#### Task requirements:
Your task is to repeat exactly the lines below between the line holding "Sb 8.685 2.184 29.666" and the line holding "CeZr2Si2H (P4/mmm), relaxed", inclusive, and only those.

BEGIN Given records

Relaxed structures: Pb6S2Se3Te

One point defect at a time was put into Pb6S2Se3Te: Se-on-S antisite (site 1 of 2); Pb vacancy (site 6 of 6). The perfect cell has 36 atoms. Its lattice was held, and the atoms relaxed.

A neutral Se-on-S antisite (site 1 of 2) in Pb6S2Se3Te (P3m1), 36-atom cell, relaxed in r2SCAN:
{"group": "P31m", "cell": {"a": 7.555, "c": 21.362}, "sites": [["Pb", "1a", 0, 0, 0.0106], ["Pb", "1a", 0, 0, 0.4976], ["Pb", "2b", "1/3", "2/3", 0.0095], ["Pb", "2b", "1/3", "2/3", 0.4973], ["Pb", "3c", 0, 0.3333, 0.3306], ["Pb", "3c", 0, 0.34, 0.8221], ["Pb", "3c", 0, 0.6605, 0.6641], ["Pb", "3c", 0, 0.6668, 0.1761], ["S", "1a", 0, 0, 0.2532], ["S", "2b", "1/3", "2/3", 0.2532], ["S", "2b", "1/3", "2/3", 0.7433], ["Se", "1a", 0, 0, 0.7437], ["Se", "3c", 0, 0.3312, 0.5808], ["Se", "3c", 0, 0.334, 0.0925], ["Se", "3c", 0, 0.6661, 0.414], ["Te", "3c", 0, 0.6696, 0.9159]]}

A neutral Se-on-S antisite (site 1 of 2) in Pb6S2Se3Te (P3m1), 36-atom cell, relaxed in PBEsol:
{"group": "P31m", "cell": {"a": 7.459, "c": 21.099}, "sites": [["Pb", "1a", 0, 0, 0.0111], ["Pb", "1a", 0, 0, 0.4972], ["Pb", "2b", "1/3", "2/3", 0.0095], ["Pb", "2b", "1/3", "2/3", 0.4974], ["Pb", "3c", 0, 0.3333, 0.3304], ["Pb", "3c", 0, 0.3407, 0.8218], ["Pb", "3c", 0, 0.6606, 0.6642], ["Pb", "3c", 0, 0.6668, 0.1764], ["S", "1a", 0, 0, 0.2532], ["S", "2b", "1/3", "2/3", 0.2531], ["S", "2b", "1/3", "2/3", 0.7433], ["Se", "1a", 0, 0, 0.7439], ["Se", "3c", 0, 0.3308, 0.5808], ["Se", "3c", 0, 0.3342, 0.0926], ["Se", "3c", 0, 0.666, 0.4139], ["Te", "3c", 0, 0.6703, 0.9159]]}

A neutral Pb vacancy (site 6 of 6) in Pb6S2Se3Te (P3m1), 36-atom cell, relaxed in r2SCAN:
{"group": "P31m", "cell": {"a": 7.555, "c": 21.362}, "sites": [["Pb", "1a", 0, 0, 0.6653], ["Pb", "2b", "1/3", "2/3", 0.1776], ["Pb", "2b", "1/3", "2/3", 0.665], ["Pb", "3c", 0, 0.3316, 0.0137], ["Pb", "3c", 0, 0.3327, 0.4964], ["Pb", "3c", 0, 0.6657, 0.8215], ["Pb", "3c", 0, 0.6704, 0.3271], ["S", "3c", 0, 0.3304, 0.7424], ["S", "3c", 0, 0.3599, 0.2557], ["Se", "1a", 0, 0, 0.4203], ["Se", "2b", "1/3", "2/3", 0.4132], ["Se", "3c", 0, 0.6541, 0.0894], ["Se", "3c", 0, 0.6663, 0.5822], ["Te", "1a", 0, 0, 0.9099], ["Te", "2b", "1/3", "2/3", 0.9157]]}

A neutral Pb vacancy (site 6 of 6) in Pb6S2Se3Te (P3m1), 36-atom cell, relaxed in PBEsol:
{"group": "P31m", "cell": {"a": 7.459, "c": 21.099}, "sites": [["Pb", "1a", 0, 0, 0.6653], ["Pb", "2b", "1/3", "2/3", 0.1775], ["Pb", "2b", "1/3", "2/3", 0.6652], ["Pb", "3c", 0, 0.3297, 0.0133], ["Pb", "3c", 0, 0.3343, 0.4964], ["Pb", "3c", 0, 0.6647, 0.8211], ["Pb", "3c", 0, 0.6731, 0.3271], ["S", "3c", 0, 0.3314, 0.7426], ["S", "3c", 0, 0.3565, 0.2558], ["Se", "1a", 0, 0, 0.4192], ["Se", "2b", "1/3", "2/3", 0.4131], ["Se", "3c", 0, 0.6542, 0.09], ["Se", "3c", 0, 0.6661, 0.5821], ["Te", "1a", 0, 0, 0.9107], ["Te", "2b", "1/3", "2/3", 0.9161]]}
Relaxed crystal structures

Mn2Tc3O8 (C2/m), relaxed in r2SCAN+U:
{"group": "C2/m", "cell": {"a": 11.07, "b": 5.706, "c": 5.128, "beta": 111.62}, "sites": [["Tc", "2c", 0, 0, 0.5], ["Tc", "4g", 0, 0.2866, 0], ["Mn", "4i", 0.7294, 0, 0.6665], ["O", "8j", 0.1141, 0.2361, 0.4044], ["O", "4i", 0.1005, 0, 0.9213], ["O", "4i", 0.6227, 0, 0.9306]]}

MnRu2O6 (P63/mcm), relaxed in r2SCAN+U:
{"group": "P6_3/mcm", "cell": {"a": 4.998, "c": 9.575}, "sites": [["Mn", "2a", 0, 0, 0.25], ["Ru", "4d", "1/3", "2/3", 0], ["O", "12k", 0.3477, 0, 0.1116]]}

MnTcO3 (R32), relaxed in r2SCAN+U:
{"group": "R32", "cell": {"a": 5.284, "c": 13.963}, "sites": [["Tc", "6c", 0, 0, 0.0995], ["Mn", "6c", 0, 0, 0.3934], ["O", "9d", 0.2859, 0, 0], ["O", "9e", 0.6718, 0, 0.5]]}

Relaxed structures: AlAs0.125Sb0.875/Al0.6875Ga0.3125Sb on Al0.75Ga0.25Sb(001)

Each layer is strained to the substrate's lattice, and an alloy is one quasirandom cell.

Bulk Al0.6875Ga0.3125Sb, strained in its (001) plane (11 Al, 5 Ga and 16 Sb atoms), relaxed in r2SCAN+rVV10:
32
Lattice="8.6988 0 0 0 8.6988 0 0 0 12.2977" pbc="T T T"
Al 4.353 4.35 0.76
Al 8.696 4.351 0.756
Ga 4.352 8.697 0.756
Al 8.696 8.698 0.755
Sb 2.184 0 2.294
Sb 2.175 4.35 2.298
Sb 6.524 4.351 2.302
Sb 6.515 8.697 2.297
Al 2.179 2.176 3.843
Al 6.52 2.176 3.843
Al 2.179 6.523 3.843
Al 6.519 6.523 3.843
Sb 0 2.173 5.384
Sb 4.35 2.182 5.395
Sb 4.351 6.517 5.392
Sb 8.697 6.526 5.381
Al -0.001 4.353 6.926
Ga 4.352 4.352 6.931
Al 4.35 8.696 6.931
Al 8.697 8.696 6.929
Sb 6.524 0 8.47
Sb 2.184 4.357 8.459
Sb 6.515 4.35 8.467
Sb 2.175 8.691 8.463
Al 2.179 2.173 9.992
Ga 6.519 2.174 9.992
Ga 2.179 6.525 9.991
Ga 6.519 6.525 9.992
Sb 4.357 2.167 11.528
Sb 8.691 2.177 11.517
Sb -0.001 6.523 11.51
Sb 4.35 6.531 11.521

A superlattice of the two layers (42 Al, 4 As, 6 Ga and 44 Sb atoms), relaxed in r2SCAN:
96
Lattice="8.6988 0 0 0 8.6988 0 0 0 36.606" pbc="T T T"
Al 4.342 4.348 0.719
Al 4.239 0.006 0.822
Al 0.009 4.32 0.763
Al 0.119 0.031 0.865
As 2.202 0.03 2.293
Sb 6.507 0.026 2.268
Sb 2.198 4.331 2.284
Sb 6.502 4.321 2.272
Al 2.188 6.632 3.679
Al 2.277 2.081 3.773
Al 6.519 6.528 3.757
Al 6.41 2.166 3.853
Sb 0.013 2.159 5.244
Sb 0.022 6.541 5.246
As 4.327 2.155 5.256
Sb 4.333 6.537 5.261
Al 4.349 0.104 6.708
Al 4.334 4.24 6.687
Al 0 0.006 6.794
Al 0.014 4.345 6.77
Sb 2.195 0.016 8.288
Sb 6.503 0.017 8.289
Sb 2.196 4.333 8.285
Sb 6.505 4.333 8.288
Al 2.176 2.176 9.836
Al 2.191 6.523 9.813
Al 6.51 6.54 9.836
Al 6.526 2.16 9.86
Sb 0.018 2.158 11.387
Sb 4.335 2.156 11.385
Sb 0.018 6.544 11.386
Sb 4.334 6.546 11.383
Al 0.006 4.337 12.907
Al 4.345 4.352 12.879
Al 0.111 0.019 12.983
Al 4.247 0.002 12.962
As 2.196 0.026 14.413
Sb 6.512 0.02 14.408
Sb 2.194 4.338 14.433
Sb 6.506 4.327 14.43
Al 2.184 6.645 15.817
Al 2.276 2.07 15.903
Al 6.522 6.535 15.912
Al 6.409 2.158 15.997
As 4.319 2.139 17.384
Sb 0.018 2.15 17.381
Sb 0.029 6.549 17.397
Sb 4.325 6.547 17.399
Al 4.318 4.229 18.802
Al 0.002 0.01 18.95
Ga 4.345 0.091 18.863
Al 0.029 4.339 18.897
Sb 2.205 0.023 20.447
Sb 6.492 0.024 20.436
Sb 2.201 4.324 20.43
Sb 6.497 4.324 20.371
Al 6.489 6.506 21.929
Al 2.182 2.18 22.005
Al 6.516 2.193 21.982
Al 2.207 6.517 21.956
Sb 4.355 2.185 23.546
Sb 8.692 2.177 23.527
Sb 4.357 6.511 23.528
Sb 8.69 6.521 23.464
Al 8.693 8.681 25.047
Ga 4.352 4.354 25.075
Al 8.696 4.366 25.051
Al 4.353 8.692 25.07
Sb 2.179 4.359 26.596
Sb 6.519 4.354 26.604
Sb 2.169 8.686 26.601
Sb 6.527 8.694 26.607
Al 2.175 2.175 28.136
Ga 6.518 2.175 28.132
Ga 2.179 6.519 28.141
Ga 6.518 6.524 28.136
Sb 4.359 2.174 29.681
Sb 8.685 2.184 29.666
Sb 4.354 6.525 29.674
Sb 8.693 6.516 29.659
Al 4.368 4.354 31.233
Al 8.681 4.353 31.22
Ga 4.353 8.693 31.203
Al 8.693 8.697 31.189
Sb 2.169 4.356 32.745
Sb 2.174 8.694 32.726
Sb 6.523 8.691 32.741
Sb 6.53 4.358 32.811
Al 6.525 2.142 34.316
Al 2.177 2.171 34.266
Al 2.163 6.53 34.29
Al 6.535 6.559 34.343
Sb 0.026 2.144 35.838
Sb 4.326 2.148 35.831
Sb 4.325 6.555 35.842
Sb 0.025 6.554 35.897

Relaxed crystal structures

CeZr2Si2H (P4/mmm), relaxed in PBE:
{"group": "P4/mmm", "cell": {"a": 4.212, "c": 6.113}, "sites": [["Ce", "1a", 0, 0, 0], ["Zr", "2e", 0, 0.5, 0.5], ["Si", "2h", 0.5, 0.5, 0.1933], ["H", "1b", 0, 0, 0.5]]}

CeZr2Si2C (P4/mmm), relaxed in PBE:
{"group": "P4/mmm", "cell": {"a": 4.447, "c": 5.85}, "sites": [["Ce", "1a", 0, 0, 0], ["Zr", "2e", 0, 0.5, 0.5], ["Si", "2h", 0.5, 0.5, 0.199], ["C", "1b", 0, 0, 0.5]]}

CeLu2Si2C (P4/mmm), relaxed in r2SCAN:
{"group": "P4/mmm", "cell": {"a": 4.602, "c": 5.903}, "sites": [["Ce", "1a", 0, 0, 0], ["Lu", "2e", 0, 0.5, 0.5], ["Si", "2h", 0.5, 0.5, 0.1937], ["C", "1b", 0, 0, 0.5]]}

CeSc2Si2H (I4/mmm), relaxed in r2SCAN:
{"group": "I4/mmm", "cell": {"a": 6.016, "c": 12.064}, "sites": [["Ce", "2a", 0, 0, 0], ["Ce", "2b", 0, 0, 0.5], ["Sc", "8f", 0.25, 0.25, 0.25], ["Si", "8g", 0, 0.5, 0.0989], ["H", "4e", 0, 0, 0.2095]]}

Relaxed structures: Im-3m Na(100) on Fd-3m Fe3O4(100)

2 cells of Na(100) on 1 of Fe3O4(100), with [011] along [011]; the film is strained by −0.4% and −0.4% in the plane and +1.1% along its normal. The learned potential PET-MAD placed the film on the substrate, for up to three pairs of terminations. DFT then relaxed up to 6 Å on each side of the interface, with the rest of the substrate held and the rest of the film rigid, and the same atoms of each slab alone.

The interface (18 Fe, 12 Na and 24 O atoms), relaxed in r2SCAN+rVV10:
54
Lattice="5.8903 0 0 0 5.8903 0 0 0 38.4" pbc="T T F"
O 2.945 1.528 7.603
Fe 1.473 2.945 7.642
Fe 4.418 2.945 7.642
O 2.945 4.362 7.603
O 0 1.528 7.682
O 0 4.362 7.682
Fe 2.945 0 8.684
Fe 0 1.473 9.725
O 1.417 2.945 9.685
O 4.473 2.945 9.685
Fe 0 4.418 9.725
O 1.417 0 9.764
O 4.473 0 9.764
Fe 2.945 2.945 10.766
Fe 1.473 0 11.807
Fe 4.418 0 11.807
O 0 1.417 11.768
O 2.945 1.417 11.847
O 0 4.473 11.768
O 2.945 4.473 11.847
Fe 0 2.945 12.849
O 1.564 5.885 13.811
O 4.328 5.885 13.812
Fe 2.946 1.537 13.945
O 1.501 2.922 13.936
O 4.392 2.92 13.942
Fe 2.946 4.325 13.889
Fe 0.001 0.028 14.826
O 0.003 4.383 15.875
O 0.002 1.518 15.992
O 2.946 1.461 15.97
Fe 1.429 2.905 16.043
O 2.945 4.249 15.959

END Given records

#### Solved problem:
Sb 8.685 2.184 29.666
Sb 4.354 6.525 29.674
Sb 8.693 6.516 29.659
Al 4.368 4.354 31.233
Al 8.681 4.353 31.22
Ga 4.353 8.693 31.203
Al 8.693 8.697 31.189
Sb 2.169 4.356 32.745
Sb 2.174 8.694 32.726
Sb 6.523 8.691 32.741
Sb 6.53 4.358 32.811
Al 6.525 2.142 34.316
Al 2.177 2.171 34.266
Al 2.163 6.53 34.29
Al 6.535 6.559 34.343
Sb 0.026 2.144 35.838
Sb 4.326 2.148 35.831
Sb 4.325 6.555 35.842
Sb 0.025 6.554 35.897

Relaxed crystal structures

CeZr2Si2H (P4/mmm), relaxed in PBE:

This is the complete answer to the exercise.